David McLaughlin said (PC World NZ):"What you’re really talking about here is more direct individual access to a service that they may or may not be allowed. It comes down to whether it’s a technological protection measure [TPM] and whether what someone is doing is actually circumventing it.
If someone can get around it, if it is a TPM, that would arguably fly pretty close to copyright infringement."
Good luck enforcing that one.
VPN and Proxy servers aren't illegal and are generally used for legitimate purposes, such as remote working/support and IP routing to gain web access. Satellite ISPs often use IPs that originate in different countries because the service is deployed from space and thus geography is largely irrelevant.
Identification of either region or individual by IP has and always will be highly unreliable, not to mention that people who sit behind a good VPN or Proxy are often
almost impossible to identify. The fact that they would most likely come from a different country with different laws, which would make pursuing them very difficult, also appears to have escaped McLaughlin.
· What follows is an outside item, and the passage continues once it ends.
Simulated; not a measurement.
{"formula": "BaGaAlSe4", "space_group": "P4/nbm", "property": "phonon spectrum", "method": {"name": "harmonic phonons by finite displacements in r²SCAN+rVV10", "program": "The DFT code for the forces and phonopy 4.13 for the interpolation, with our own scripts for the force constants and sums", "known_error": "In our tests of r²SCAN on insulators without moments, the highest optical frequency at Γ, without any longitudinal shift, was typically 1.3% from the measured one (91 crystals) and the entropy at 298 K 1.2% (62), with nine in ten within about 6 and 4%, but one soft polar mode was 30% too low."}, "notes": ["The force constants are from frozen waves at 6 distinct wavevectors, on a superlattice that is at least 12 Å across.", "The LO–TO splitting is from Born charges and ε∞ found by perturbation theory with r²SCAN.", "The optical frequencies at Γ are without the shift of the longitudinal modes.", "The sums over the modes are given whether or not the crystal survives to each temperature, and leave out anharmonicity and thermal expansion.", "An instability between the calculated wavevectors could be missed, as could a weak one to a uniform strain.", "The Debye temperature is that of a Debye spectrum with the same mean frequency, and can lie far from the usual one, which rests on the sound waves.", "The dispersion's lines are in the reciprocal axes of the conventional cell, and run from Γ up to the wave that doubles the primitive cell. A point with * is interpolated, which is least sure for the lowest branches, and can make a real mode imaginary. At ζ = 0 the longitudinal modes have their shift for that direction.", "The remaining notes are on the crystal's structure and ground state.", "The gap in r²SCAN+rVV10 is typically 20 to 30% too narrow, by our tests."], "structure": {"origin_choice": 2, "cell": {"a": 8.032, "c": 6.203}, "sites": [["Ba", "2a", 0.25, 0.25, 0], ["Ga", "2d", 0.75, 0.25, 0.5], ["Al", "2c", 0.75, 0.25, 0], ["Se", "8m", 0.0876, 0.9124, 0.2482]], "relaxed_in": "r²SCAN+rVV10", "starting_structure": "a calculated one, made by putting other elements into a structure from the Materials Project or the Crystallography Open Database and relaxing it with the learned potential PET-OMat"}, "values": {"has_imaginary_modes": false, "highest_frequency_cm-1": 411, "optical_frequencies_at_gamma_cm-1": [33, 52, 52, 67, 72, 81, 88, 88, 98, 98, 100, 102, 102, 109, 109, 110, 120, 121, 121, 132, 132, 159, 162, 177, 185, 207, 209, 216, 216, 225, 225, 241, 248, 347, 347, 364, 364, 388, 397], "highest_longitudinal_frequency_at_gamma_cm-1": 411, "frequencies_at_zone_boundary_cm-1": {"X": [32, 32, 38, 38, 61, 61, 61, 61, 79, 79, 86, 86, 103, 103, 104, 104, 105, 105, 118, 118, 125, 125, 134, 134, 160, 160, 181, 181, 209, 209, 220, 220, 224, 224, 245, 245, 355, 355, 364, 364, 392, 392], "A": [35, 35, 58, 58, 72, 72, 78, 78, 80, 80, 85, 85, 88, 88, 102, 102, 109, 109, 121, 121, 122, 122, 132, 132, 136, 136, 196, 196, 204, 204, 219, 219, 228, 228, 267, 267, 356, 356, 357, 357, 396, 396], "Z": [40, 40, 49, 60, 60, 70, 72, 72, 74, 74, 97, 100, 101, 101, 102, 103, 103, 108, 110, 111, 116, 120, 132, 132, 141, 141, 195, 196, 204, 205, 219, 219, 225, 225, 261, 285, 353, 353, 357, 357, 388, 409], "R": [45, 45, 56, 56, 62, 62, 77, 77, 81, 81, 82, 82, 95, 95, 108, 108, 110, 110, 112, 112, 120, 120, 136, 136, 136, 136, 196, 196, 203, 203, 223, 223, 223, 223, 269, 269, 355, 355, 357, 357, 396, 396], "M": [48, 48, 53, 53, 54, 54, 58, 58, 67, 67, 94, 94, 99, 99, 104, 104, 109, 109, 123, 123, 125, 125, 127, 127, 160, 160, 182, 182, 209, 209, 215, 215, 228, 228, 245, 245, 348, 348, 364, 364, 393, 393]}, "dispersion_cm-1": {"(ζ, 0, 0)": {"ζ = 0": [0, 0, 0, 33, 52, 52, 67, 72, 81, 88, 91, 98, 98, 100, 102, 105, 109, 109, 110, 120, 121, 121, 132, 144, 159, 162, 177, 185, 207, 209, 216, 224, 225, 225, 241, 248, 347, 364, 364, 364, 388, 397], "ζ = 1/4*": [18, 20, 34, 37, 46, 57, 62, 68, 83, 87, 88, 90, 100, 101, 102, 103, 107, 108, 115, 119, 122, 126, 130, 141, 160, 161, 178, 184, 208, 209, 217, 224, 224, 225, 243, 247, 349, 361, 364, 364, 389, 396], "ζ = 1/2": [32, 32, 38, 38, 61, 61, 61, 61, 79, 79, 86, 86, 103, 103, 104, 104, 105, 105, 118, 118, 125, 125, 134, 134, 160, 160, 181, 181, 209, 209, 220, 220, 224, 224, 245, 245, 355, 355, 364, 364, 392, 392]}, "(ζ, ζ, 0)": {"ζ = 0": [0, 0, 0, 33, 52, 52, 67, 72, 81, 88, 91, 98, 98, 100, 102, 105, 109, 109, 110, 120, 121, 121, 132, 144, 159, 162, 177, 185, 207, 209, 216, 224, 225, 225, 241, 248, 347, 364, 364, 364, 388, 397], "ζ = 1/4*": [26, 28, 41, 46, 51, 54, 60, 66, 78, 80, 94, 95, 97, 98, 100, 106, 107, 108, 117, 121, 124, 126, 131, 135, 160, 161, 179, 183, 208, 209, 216, 221, 226, 226, 243, 247, 348, 357, 364, 364, 390, 395], "ζ = 1/2": [48, 48, 53, 53, 54, 54, 58, 58, 67, 67, 94, 94, 99, 99, 104, 104, 109, 109, 123, 123, 125, 125, 127, 127, 160, 160, 182, 182, 209, 209, 215, 215, 228, 228, 245, 245, 348, 348, 364, 364, 393, 393]}, "(0, 0, ζ)": {"ζ = 0": [0, 0, 0, 33, 52, 52, 67, 77, 81, 88, 88, 98, 98, 100, 102, 102, 109, 109, 110, 120, 121, 121, 132, 132, 159, 162, 177, 185, 207, 209, 216, 216, 225, 225, 248, 284, 347, 347, 364, 364, 388, 411], "ζ = 1/4*": [26, 26, 42, 53, 55, 55, 76, 76, 78, 84, 87, 93, 93, 101, 101, 103, 104, 104, 107, 117, 128, 128, 137, 137, 137, 149, 189, 190, 206, 207, 218, 218, 224, 224, 255, 285, 350, 350, 361, 361, 388, 410], "ζ = 1/2": [40, 40, 49, 60, 60, 70, 72, 72, 74, 74, 97, 100, 101, 101, 102, 103, 103, 108, 110, 111, 116, 120, 132, 132, 141, 141, 195, 196, 204, 205, 219, 219, 225, 225, 261, 285, 353, 353, 357, 357, 388, 409]}}, "density_of_states": {"bin_width_cm-1": 25, "percent_of_modes": [1, 7, 11, 16, 14, 11, 2, 5, 12, 3, 3, 0, 0, 1, 9, 4, 1]}, "mean_frequency_cm-1": 163, "mean_frequency_by_element_cm-1": {"Ba": 80, "Ga": 177, "Al": 319, "Se": 141}, "debye_temperature_of_the_mean_frequency_K": 312, "widest_gap_cm-1": 62, "branch_groups": [{"branches": 26, "range_cm-1": [0, 162], "kinetic_energy_percent": {"Se": 64, "Ba": 23}}, {"branches": 2, "range_cm-1": [177, 196], "kinetic_energy_percent": {"Se": 95}}, {"branches": 6, "range_cm-1": [203, 228], "kinetic_energy_percent": {"Se": 64, "Ga": 32}}, {"branches": 2, "range_cm-1": [241, 285], "kinetic_energy_percent": {"Ga": 61, "Se": 36}}, {"branches": 4, "range_cm-1": [347, 365], "kinetic_energy_percent": {"Al": 77, "Se": 19}}, {"branches": 2, "range_cm-1": [388, 411], "kinetic_energy_percent": {"Al": 84, "Se": 13}}], "zero_point_energy_meV_per_atom": 30.3, "vibrational_free_energy_meV_per_atom": {"50 K": 29, "100 K": 24, "200 K": 2, "298 K": -32, "600 K": -176, "1000 K": -427}, "vibrational_entropy_J_per_K_mol_atoms": {"50 K": 5.6, "100 K": 14.5, "200 K": 27.9, "298 K": 36.9, "600 K": 53.7, "1000 K": 66.3}, "isochoric_heat_capacity_J_per_K_mol_atoms": {"50 K": 9.3, "100 K": 16.4, "200 K": 21.7, "298 K": 23.3, "600 K": 24.5, "1000 K": 24.8}, "isochoric_specific_heat_at_298_K_J_per_g_K": 0.297, "mean_on_site_force_constant_N_per_m": {"Ba": 61, "Ga": 159, "Al": 180, "Se": 118}, "rms_displacement_along_one_axis_at_298_K_Å": {"Ba": 0.122, "Ga": 0.109, "Al": 0.106, "Se": 0.11}, "rms_displacement_along_one_axis_at_0_K_Å": {"Ba": 0.043, "Ga": 0.045, "Al": 0.052, "Se": 0.045}, "rms_displacement_by_axis_at_298_K_Å": {"Ba": {"c": 0.145, "perpendicular to c": 0.109}, "Ga": {"c": 0.085, "perpendicular to c": 0.119}, "Al": {"c": 0.092, "perpendicular to c": 0.113}, "Se": {"c": 0.102, "perpendicular to c": 0.114}}}, "ground_state": {"method": "r²SCAN+rVV10", "program": "dft", "energy_above_hull_meV_per_atom": 6, "magnetic_order": "none"}, "notes_on_the_results": {"notes": ["The zone's boundary is listed only where a wave doubles the cell. The softest mode there has 53% of its kinetic energy on Se, 30% on Ba and 12% on Ga."]}, "run_times": {"this_property": ["r²SCAN+rVV10 single point (14 atoms, 64 k-points): 21 s on 4 vCPUs (AMD EPYC).", "r²SCAN+rVV10 single point, 35 runs: from 8 s (14 atoms, 64 k-points) to 33 s (28 atoms, 32 k-points) on 16 vCPUs (AMD EPYC), summing to 14 min.", "r²SCAN DFPT permittivity and Born charges with their ground state (14 atoms, 48 k-points, further k-points of its own for the field's response): 17 s on 16 vCPUs (AMD EPYC).", "phonopy, phonon spectrum and thermal properties from given force constants (14 atoms): 2 s on 4 vCPUs (AMD EPYC).", "phonopy, phonon density of states from given force constants (14 atoms): 2 s on 4 vCPUs (AMD EPYC).", "phonopy, phonon dispersion from given force constants (14 atoms): 2 s on 4 vCPUs (AMD EPYC).", "Together these used 3.8 vCPU-hours."]}}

On top of all that the terms (contract) of a website do not generally constitute law, although the site would be within its rights to limit your accounts access. McLaughlin does at least admit the content being accessed could otherwise be non-infringing.
Indeed if the individual is still paying to view the content then surely that's a good thing? The site could hardly sue somebody for damages without being able to show an economic loss.